Bimetallic catalyst of Ni and In were reported to be a superior catalyst. Herein, the geometrical structure, stability, electronic, and magnetic properties of the 13-atom and 55-atom Ni, In and Ni–In NPs with the hydrogen evolution reaction (HER) activity were investigated using density functional theory methods. The change of the geometry structures of the 13-atom Ni–In NPs is negligible compared with the monometallic NPs, with difference around 0.1 Å in bond lengths. The Ni–Ni bonds are generally lengthened and the In–In bonds are shortened for bimetallic Ni–In 55-atom NPs. The total and excess energies show that the In atom favors to segregate to the surface-shell, while the Ni atom inclines to stay in the core site. The Bader charge analysis shows that the In atoms are positively charged and the Ni atoms are negatively charged in all the cases. Furthermore, the d-band centers of the bimetallic Ni–In NPs are closer to the Fermi energy than those of the monometallic Ni particles. And the Ni-rich structures show a smaller d-p band center distance. The monometallic Ni, In and bimetallic Ni–In NPs are all metallic. The pure Ni NPs exhibit the highest magnetic moment, while the addition of In reduces the magnetic moment.
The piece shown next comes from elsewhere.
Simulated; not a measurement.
{"subject": "A step of wet etching: the Si–Si bond of SiH₂(SiH₃)–SiH₃, attacked in water by water, helped by ethylenediamine, with 3 further water molecules", "context": "The cluster is a free molecule that stands for one site of silicon, with no lattice to hold it. The etchant is met in amine etchants and strippers. Clusters and etchants are crossed systematically, so this needn't be a workable etch, and one step's rate isn't a film's etch rate.", "cluster_smiles": "[SiH3][SiH2:1][SiH3:2]", "etchant_smiles": "[OH2:3].NCCN", "numbered_atoms": "1 is the centre, 2 leaves it, and 3 or an atom like it attacks. Protons on N, O, S and halogens are free to move, so the names are of the starting forms.", "total_charge": 0, "method": {"search": "A learned potential (OrbMol-v2), with a correction for the solvent that we fitted to DFT, searched at random for the complexes, intermediates and saddles, with protons passing directly or by way of the other molecules. It kept only paths on which the named etchant breaks the named bond, though a water may bind the centre too, and which leave the cluster's other bonds whole. So an attack by another of the molecules, on another bond or on a capping group may be faster. Most of that search ran on a quicker network that we taught to copy the potential, which then refined the lowest. All structures are closed shells, so no path by way of radicals, or of the solid's own electrons and holes, was searched.", "structures_and_vibrations": "B3LYP-D4 in PySCF, in a C-PCM continuum of water with SMD's radii (but at least 2 Å for metals), then converged the lowest candidates, followed each saddle downhill to both its ends by relaxations in short steps, and gave the vibrations, by differences of its forces. Its basis is def2-SVP on H to F, and def2-TZVP on heavier atoms without the main groups' f functions, with diffuse functions on N, chalcogens and halogens. Every structure, vibration and energy here is from DFT or beyond. B3LYP-D4 can misjudge two unlike saddles by 30 kJ/mol against ωB97M-V, so one that it passed over may be lower in that method.", "energies": "Final energies are single points by PySCF, in the def2-TZVPD basis with density fitting, in SMD's continuum of water at 25 °C, with SMD18's radii for Br and I and at least 2 Å for each metal. Elements past Kr have def2's scalar-relativistic core potentials, and there is no other relativity, no spin–orbit coupling and no counterpoise correction. The second continuum is C-PCM, with 1.2 times the van der Waals radii (1.32 Å for H, and at least 2.4 Å for metals) and no surface tensions. The values in a vacuum are on the same structures. There most ions with two or more negative charges don't bind their last electrons, which only the basis holds in. CCSD(T) is a composite estimate of its basis limit in a vacuum, with ωB97M-V's solvation energy added: Hartree–Fock in quadruple zeta, MP2's correlation extrapolated from triple and quadruple zeta (both by PySCF), and Psi4's DLPNO-CCSD(T) less its local MP2 in triple zeta, with its normal cut-offs, but for a tight one on pairs and looser ones on triples. The bases are jun-cc-pV(n+d)Z for H, B to F and Al to Cl, cc-pwCVnZ for the d block, and aug-cc-pwCVnZ less its highest diffuse shell for the heavier p block, with core potentials from Cu on. The d block's outer cores and the heavier p block's d shells are correlated, and other cores are frozen. On 14 small reactions of ours, the local approximation was 0.014 eV (0.6% of their mean size) from canonical CCSD(T) on average, and at most 0.04 eV (3%), and bound every complex a little too weakly.", "charges_and_bond_orders": "Charges, Wiberg's bond orders (both in intrinsic atomic orbitals) and frontier levels are ωB97M-V's in SMD. Atoms are numbered by their lines in that point's own structure, and angles are in degrees.", "free_energies": "A free energy adds to each method's energy the zero-point and thermal terms of a rigid rotor and harmonic oscillator, with Grimme's free-rotor entropy for soft modes, at 1 mol/L. Each state is the lowest arrangement that was found for it, with no symmetry number or entropy of conformers, so values are for one bond. Changes of conformer and of hydrogen bonds, the moves of protons away from an intermediate's centre or within the reactants' and products' complexes, and a metal's uptake of water are all taken to be fast.", "barriers_and_rates": "The barrier is the largest rise in free energy along the path, from the separate reactants, their complex, or any intermediate that is reached before that rise's top. B3LYP-D4, with estimated thermal terms, judges which minima off the path are so reached, and in a few cases in 1,000 a near tie there changes the barrier by 10 to 40 kJ/mol. Rates are Eyring's, with no tunnelling or recrossing. The continuum is that of pure water at 25 °C at every temperature, which is a rough stand-in for a hot or concentrated bath, and its own entropy is counted in the energy. Bringing molecules together costs a gas's entropy here, so a barrier from the separate reactants probably grows too fast with temperature, by roughly 15 kJ/mol in 100 K, and these rates give no reliable activation energy."}, "known_errors": "These calculations missed their check against measurements, in every method. On 31 measured rates of molecules in water, ωB97M-V's barriers are 14 kJ/mol (18%) off on average, which is over a hundredfold in rate. It orders 50 of 53 clearly different pairs of molecules' rates rightly, but its differences are about as far off as the measured ones are large. Against 19 etch rates of Si, Ge and their compounds, each taken as one site's barrier, it's 29 kJ/mol (31%) off, and orders only 16 of 21 clear pairs rightly, so it doesn't predict selectivities. Its 22 activation energies are 30 kJ/mol (51%) too low on average. No molecule tested an oxidation, fluoride's attack on Si, or any bond of Si or Ge but Si–O, and nothing tested HfO₂, ZrO₂, a low-k film or any III–V compound but AlN. For Si–Si and Si–H bonds, ωB97M-V's barriers are 6 kJ/mol (7%) off on average against five etch rates of silicon, in baths with no oxidant. Water's own path also runs in such a bath, so a barrier above water's doesn't mean that this etchant slows the step. In our own tests, three new searches in place of the one, with a slightly earlier way of choosing the path, moved 102 barriers by 4 kJ/mol (6%) on average, 13 of them by over 10, and by at most 26. Converging and vibrating the structures again in a triple-zeta basis on every atom moved 21 smaller cases' barriers by 1.2 kJ/mol (1.4%) on average, and by at most 4. The forces leave out the grid's response. Adding it, on a finer grid, moved 34 structures' free energies by 0.3 kJ/mol on average (0.4% of a typical barrier), and by at most 3.", "separate_reactants": {"about": "The zero of every level is the cluster alone at 1 mol/L, and the etchant together with its waters at 1 mol/L, each in the continuum.", "cluster": {"centre": "Si2", "centre's_charge": 0.2, "centre's_neighbours": [{"atoms": "Si2–Si3", "group": "SiH₃, which leaves", "length_ang": 2.348, "bond_order": 1.01, "charge": 0.4}, {"atoms": "Si2–Si1", "group": "SiH₃", "length_ang": 2.347, "bond_order": 1.01, "charge": 0.4, "angle_from_the_leaving_atom": 111}, {"atoms": "Si2–H7", "group": "H", "length_ang": 1.489, "bond_order": 0.96, "charge": -0.11, "angle_from_the_leaving_atom": 110}, {"atoms": "Si2–H8", "group": "H", "length_ang": 1.489, "bond_order": 0.96, "charge": -0.11, "angle_from_the_leaving_atom": 110}], "highest_filled_eV": -9.796, "lowest_empty_eV": 1.121}, "etchant_with_its_waters": {"molecules": "C₂H₈N₂ + 4 H₂O", "highest_filled_eV": -9.673}}, "mechanism": "associative: the centre takes a new group, and the bond breaks afterwards", "lowest_path_found": [{"point": "the reactants' complex", "molecules": "C₂H₈N₂ + Si₃H₈ + 4 H₂O", "free_energy_at_25_C_kJ_per_mol": {"ωB97M-V": 23.1, "PBE0-D3(BJ)": 22.5, "r²SCAN-D4": 25.1, "LC-ωPBE-D3(BJ)": 20.8, "ωB97M-V in C-PCM": 30.9}, "energy_without_thermal_terms_by_ωB97M-V_kJ_per_mol": -24.7, "centre": "Si2", "centre's_charge": 0.19, "centre's_neighbours": [{"atoms": "Si2–Si3", "group": "SiH₃, which leaves", "length_ang": 2.346, "bond_order": 1.01, "charge": 0.4}, {"atoms": "Si2–Si1", "group": "SiH₃", "length_ang": 2.346, "bond_order": 1.01, "charge": 0.39, "angle_from_the_leaving_atom": 111}, {"atoms": "Si2–H15", "group": "H", "length_ang": 1.481, "bond_order": 0.96, "charge": -0.12, "angle_from_the_leaving_atom": 109}, {"atoms": "Si2–H16", "group": "H", "length_ang": 1.49, "bond_order": 0.96, "charge": -0.1, "angle_from_the_leaving_atom": 110}]}, {"point": "saddle 1", "what": "Between the two ends of its descents, Si2–O10 forms and H32 moves from O10 to N5.", "unstable_mode_per_cm": "95i", "that_mode_mostly_changes": ["Si2–O10"], "free_energy_at_25_C_kJ_per_mol": {"ωB97M-V": 70.4, "PBE0-D3(BJ)": 67.6, "r²SCAN-D4": 67.6, "LC-ωPBE-D3(BJ)": 69.6, "ωB97M-V in C-PCM": 68.5}, "energy_without_thermal_terms_by_ωB97M-V_kJ_per_mol": 16.9, "centre": "Si2", "centre's_charge": 0.27, "centre's_neighbours": [{"atoms": "Si2–Si3", "group": "SiH₃, which leaves", "length_ang": 2.341, "bond_order": 1.0, "charge": 0.38}, {"atoms": "Si2–Si1", "group": "SiH₃", "length_ang": 2.335, "bond_order": 0.99, "charge": 0.4, "angle_from_the_leaving_atom": 116}, {"atoms": "Si2–O10", "group": "OH", "length_ang": 2.376, "bond_order": 0.14, "charge": -0.9, "hydrogen_bonds_accepted": 2, "angle_from_the_leaving_atom": 86}, {"atoms": "Si2–H15", "group": "H", "length_ang": 1.484, "bond_order": 0.94, "charge": -0.13, "angle_from_the_leaving_atom": 118}, {"atoms": "Si2–H16",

In addition, the surface shell atoms play an important role in the magnetic properties. Moreover, the In₁₃ cluster shows the best HER activity among the studied configurations and the addition of In atoms into the pure Ni clusters significantly enhances the performance, while the introduction of Ni atoms into the pure In clusters leads to a decrease in their HER activity.